Other issues are trifling yet notable: Load-screen hints blink past before you can read them if, like me, you have a fast hard drive (a “hit any key to continue” option would solve this). I’d like an option to sort inventory by usable or not-usable items instead of just by “type,” and I’d love a “pick up everything” hotkey, since I leave nothing behind.

While I appreciate the multiple map views, forcing players to cycle through them, one after another, can be tedious and sometimes dangerous, say you’re attacked while doing so (a draggable map, maybe with a switch key to focus the mouse pointer, wouldn’t hurt either). And the pet inventory screen ought to indicate how much money you have when you’re in the “shopping” panel, so you can see this without having to bring up your character’s inventory panel on the right.
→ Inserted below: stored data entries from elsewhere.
Relaxed structures: PtSn2

In PtSn2, one Pt atom in 8 was replaced by Al or Sb. All runs used one cell of 24 atoms, in which the atoms and the lattice relaxed.

Al substituting for Pt in PtSn2 (Fm-3m), 1 in 8, relaxed in r2SCAN (VASP):
{"group": "Fm-3m", "cell": {"a": 13.035}, "sites": [["Al", "4a", 0, 0, 0], ["Pt", "4b", 0, 0, 0.5], ["Pt", "24d", 0, 0.25, 0.25], ["Sn", "32f", 0.125, 0.125, 0.375], ["Sn", "32f", 0.1269, 0.1269, 0.1269]]}

Al substituting for Pt in PtSn2 (Fm-3m), 1 in 8, relaxed in PBEsol (GPAW):
{"group": "Fm-3m", "cell": {"a": 12.962}, "sites": [["Al", "4a", 0, 0, 0], ["Pt", "4b", 0, 0, 0.5], ["Pt", "24d", 0, 0.25, 0.25], ["Sn", "32f", 0.1249, 0.1249, 0.3751], ["Sn", "32f", 0.127, 0.127, 0.127]]}

Sb substituting for Pt in PtSn2 (Fm-3m), 1 in 8, relaxed in r2SCAN (VASP):
{"group": "Fm-3m", "cell": {"a": 13.172}, "sites": [["Pt", "4b", 0, 0, 0.5], ["Pt", "24d", 0, 0.25, 0.25], ["Sb", "4a", 0, 0, 0], ["Sn", "32f", 0.1233, 0.1233, 0.3767], ["Sn", "32f", 0.1333, 0.1333, 0.1333]]}

Sb substituting for Pt in PtSn2 (Fm-3m), 1 in 8, relaxed in PBEsol (GPAW):
{"group": "Fm-3m", "cell": {"a": 13.092}, "sites": [["Pt", "4b", 0, 0, 0.5], ["Pt", "24d", 0, 0.25, 0.25], ["Sb", "4a", 0, 0, 0], ["Sn", "32f", 0.1234, 0.1234, 0.3766], ["Sn", "32f", 0.1333, 0.1333, 0.1333]]}
Relaxed structures: Ta7W

One point defect at a time was put into Ta7W: W vacancy; Ta-on-W antisite. The perfect cell has 32 atoms. Its lattice was held, and the atoms relaxed.

A neutral W vacancy in Ta7W (Im-3m), 32-atom cell, relaxed in PBE (GPAW):
{"group": "Fm-3m", "cell": {"a": 13.197}, "sites": [["Ta", "24d", 0, 0.25, 0.25], ["Ta", "24e", 0, 0, 0.2562], ["Ta", "32f", 0.1202, 0.1202, 0.1202], ["Ta", "32f", 0.1275, 0.1275, 0.3725], ["W", "4b", 0, 0, 0.5], ["W", "8c", 0.25, 0.25, 0.25]]}

A neutral Ta-on-W antisite in Ta7W (Im-3m), 32-atom cell, relaxed in PBE (GPAW):
{"group": "Fm-3m", "cell": {"a": 13.197}, "sites": [["Ta", "4a", 0, 0, 0], ["Ta", "24d", 0, 0.25, 0.25], ["Ta", "24e", 0, 0, 0.2484], ["Ta", "32f", 0.1244, 0.1244, 0.3756], ["Ta", "32f", 0.1269, 0.1269, 0.1269], ["W", "4b", 0, 0, 0.5], ["W", "8c", 0.25, 0.25, 0.25]]}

That aside, my biggest gripe is probably pet pathfinding. Your pet will sometimes get stuck on a ledge above you (or below, while you’re on one), leaving you to fight solo. If you survive and wander off somewhere, your pet will eventually pop back beside you, magically transported by the development team’s “whoops, that’s too far away” algorithm. Pathfinding quirks are as old as isometric RPGs, but it’s odd to find them here, this pronounced, especially seeing as this isn’t the first Torchlight with pets.

Torchlight II was originally poised to supersede Diablo III by a season or more. And then it was delayed, so that now it’s in the some might say unenviable position of having to go after Blizzard’s 800-pound, demon-tailed gorilla. That makes its timing either good or bad, depending how hack-and-slashed-out you are.

The upside? Blizzard still wants $60 for Diablo III, where Runic’s asking just $20 for a no less polished action roleplaying game, with at least as much content.